While one of these statements is far less outlandish than the others, what they all share is they are all opinions of mine that might strike a sour note with a decently-sized chunk of University of Wisconsin’s student population.

Luckily, because of my right to freedom of speech, I will not be punished by any greater authority for having opinions that fall out of line with that of the majority. This would be a circumstance where the First Amendment plays a helpful role in our democracy.

What happened on Saturday at the football game was not.

Football fan in President Obama mask exercising freedom of speech, chancellor saysA fan in a mask of President Barack Obama with a noose around their neck at the Badger’s football game Read…

For those unaware, or caught up elsewhere in the shit-storm currently hanging over our campus, a pair of buds were caught dressed up as Republican presidential nominee Donald Trump lynching President Barack Obama, who was dressed in prison wear. I repeat: Two people were dressed as Donald Trump lynching President Obama at a Badger game.

Were they asked to leave the stadium? No. In response, the pair was simply asked by Camp Randall security to dress down their hateful speech and put away the noose component of their costume.
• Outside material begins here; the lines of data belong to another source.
DFT results

- Ni-Cu-Sn compound Ni2CuSn [P3m1, no. 156]: MACE-MPA-0 (machine-learned potential) lowest optical phonon at the zone centre (negative if imaginary) 41.65 cm⁻¹
- SrCaAsBr [P4/mmm]: PET-MAD-S 1.6 (machine-learned potential) lowest optical phonon at the zone centre (negative if imaginary) 76.74 cm⁻¹
- 2H-CuInO2 [P63/mmc], -2.4% biaxial strain in the (0001) plane: LDA lowest optical phonon at the zone centre (negative if imaginary) 38.45 cm⁻¹
- tin silicide (SnSi5) [I-4m2, no. 119], lattice fixed to that of GeSi5: PBEsol (remark: doubtful: differences from other cells or methods may come from unequal k-meshes, smearings or other settings) lowest optical phonon at the zone centre (negative if imaginary) 64.11 cm⁻¹
- Ga4P2AsSb [Cm]: GFN1-xTB (tight binding) lowest optical phonon at the zone centre (negative if imaginary) 37.74 cm⁻¹
- HgZnSSe [P3m1, no. 156], (0001) plane strained biaxially by +1.6%: Stillinger-Weber (force field) lowest optical phonon at the zone centre (negative if imaginary) 39.23 cm⁻¹
- cubic CaTiO3 [Pm-3m, no. 221]: PET-OMAD-S+D3(BJ) (machine-learned potential) lowest optical phonon at the zone centre (negative if imaginary) -120.6 cm⁻¹
- trigonal Te [P3221, no. 154], uniaxial strain ∥ [0001]: +3.6%, transverse dimensions constant: PET-MAD-S 1.6 (machine-learned potential) lowest optical phonon at the zone centre (negative if imaginary) 76.03 cm⁻¹
- cubic K3Sb, at 1 GPa: LDA lowest optical phonon at the zone centre (negative if imaginary) 74.25 cm⁻¹
- CuAu-I ordered InGaAs2 [P-4m2]: LDA lowest optical phonon at the zone centre (negative if imaginary) 60.44 cm⁻¹
- Hf-Pd-Al compound HfPdAl [F-43m, no. 216], lattice fixed to that of HfAuAl: optB88-vdW lowest optical phonon at the zone centre (negative if imaginary) 152.7 cm⁻¹
- sodium mercury phosphide (NaHgP) [P63mc, no. 186]: PBEsol lowest optical phonon at the zone centre (negative if imaginary) 19.91 cm⁻¹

In the wake of the incident and its overwhelmingly negative reactions, UW and UWPD backed the decision not to make them leave, shrugging that while they disagreed with the message of the costume it falls under the pair’s First Amendment rights. They maintain there’s nothing more they could’ve done.

And I get it, kind of. We don’t want to set any precedents of infringing on people’s rights. But on Saturday, a precedent was actually set — or rather, a foregoing one was re-established.
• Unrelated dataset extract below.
compound, space group, case, functional, result
tetragonal In1 Mn1 Pd6, P4/mmm, "Tl substitutional on In (Tl_In), 1/4 substitution", r²SCAN, lattice parameter a 3.955 Å; c 7.911 Å; mean dopant–neighbour distance over the 12 closest atoms 2.844 Å; volumetric strain based on volume per atom 0.479 %
orthorhombic In1 Sn3 Ti12, Pmmm, "neutral Ti-site vacancy (V_Ti) (site 4 of 5), 32-atom simulation cell", GGA-PBEsol, mean density of states in a window of roughly ±0.4 eV centred on E_F 1.461 states/eV per atom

At our University, white expression matters more than black lives.

Chancellor Rebecca Blank protected this act as being part of UW’s “community in which ideas and expression are exchanged freely.”

UWPD chief Sue Riesling backed Blank, saying in a tweet “exercising your 1st amendment rights doesn’t require good taste.”
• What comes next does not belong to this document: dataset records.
Simulation summary

crystal	system	functional	remark	reaction enthalpy at 298 K [eV]
the reaction MoO2I2(g) + 3 CH3CH(CH3)OH(g) → Mo(s) + 3 CH3C(CH3)O(g) + 2 H2O(g) + 2 HI(g)	-	ωB97M(2) with measured sublimation enthalpies	the same calculation in ωB97M-V missed its lab check	1.82
reaction Ru(acac)3(g) + 3/2 CH3OH(g) → Ru(s) + 6 C2H4(g) + 3 CO2(g) + 3/2 HCHO(g)	acac: acetylacetonate	ωB97M(2) with measured sublimation enthalpies	the same calculation in ωB97M-V missed its lab check	3.82
reaction Rh(CH2CHCH2)3(g) + 9 (CH3)2NNH2(g) → Rh(s) + 9 CH3NCH2(g) + 9 HCN(g) + 33/2 H2(g)	-	ωB97M(2) with measured sublimation enthalpies	the same calculation in ωB97M-V missed its lab check	10.74
deposition of Ir(s) from IrF<sub>6</sub>(g) and 3/2 SiH<sub>4</sub>(g), releasing 3/2 SiF<sub>4</sub>(g) and 3 H<sub>2</sub>(g)	-	ωB97M(2) with measured sublimation enthalpies	the same calculation in ωB97M-V missed its lab check	-15.05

DFT results

[strained cells' levels (r²SCAN, without spin-orbit coupling)] MgIn2SnO6 [Ibca], temperature: 300, bands: hse06, carriers: electrons, doping: 19: electron deformation potential = 5.3 eV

Crystal	Space group	Case	Functional	Remark	Result
MnPbSb2O8	Cmmm	on the lattice of MnSnSb2O8	GGA-PBEsol	doubtful	Hill shear modulus 61.23 GPa; Young's modulus E in the Hill approximation 163.9 GPa; Poisson's ratio (Hill) 0.339; polycrystalline longitudinal sound velocity 5.841 km s⁻¹; shear sound speed (polycrystalline) 2.884 km s⁻¹; Θ_D (elastic) 422.1 K
Ca3AlN3	Cmcm	-	SevenNet-l3i5 (machine-learned potential)	-	Hill shear modulus 39.62 GPa; Young's modulus E in the Hill approximation 101.6 GPa; Poisson's ratio (Hill) 0.282; polycrystalline longitudinal sound velocity 6.809 km s⁻¹; shear sound speed (polycrystalline) 3.751 km s⁻¹; Θ_D (elastic) 494.5 K
AsAt3	R-3	-	PET-MAD-S 1.6+D3(BJ) (machine-learned potential)	-	Hill shear modulus 6.85 GPa; Young's modulus E in the Hill approximation 16.84 GPa; elastic stiffness constant C11 23.12 GPa; elastic stiffness constant C12 6.13 GPa; elastic stiffness constant C13 4.87 GPa; elastic stiffness constant C33 16.66 GPa
Ni3Ag2PtCu9	Cm	-	EAM (force field)	-	Hill shear modulus 33.20 GPa; Young's modulus E in the Hill approximation 91.31 GPa; Poisson's ratio (Hill) 0.375; polycrystalline longitudinal sound velocity 4.055 km s⁻¹; shear sound speed (polycrystalline) 1.813 km s⁻¹; Θ_D (elastic) 261.0 K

What these statements don’t address, however, was that this act on Saturday was not some politically-charged piece of performance art or simply an act of bad taste.

It’s a re-creation of a white man killing a black man. There’s no tact in what those two did. There’s no intent to create a dialogue about racial relations in America. It’s act of terror against non-white people at our university.

If our university wants to call that free speech, but label other incidents as hate speech, fine. But if our university holds free speech so dearly, then is it too much to ask for its administration to actually exercise its own right?

If this act does run contrary to our university’s values, as Blank stated, then why does our university never state these values in any meaningful way until incidents like these happen?

Why do we not have required tolerance classes for all incoming freshmen?

These questions currently have no answers that cast our university in a favorable light. The only conclusion to draw from situations like these is that our university has priorities higher on its list than creating an environment in which all of its students feel safe.

Free speech is important. There’s no debating that. If only we had a university courageous enough to actually exercise it to protect its students of color.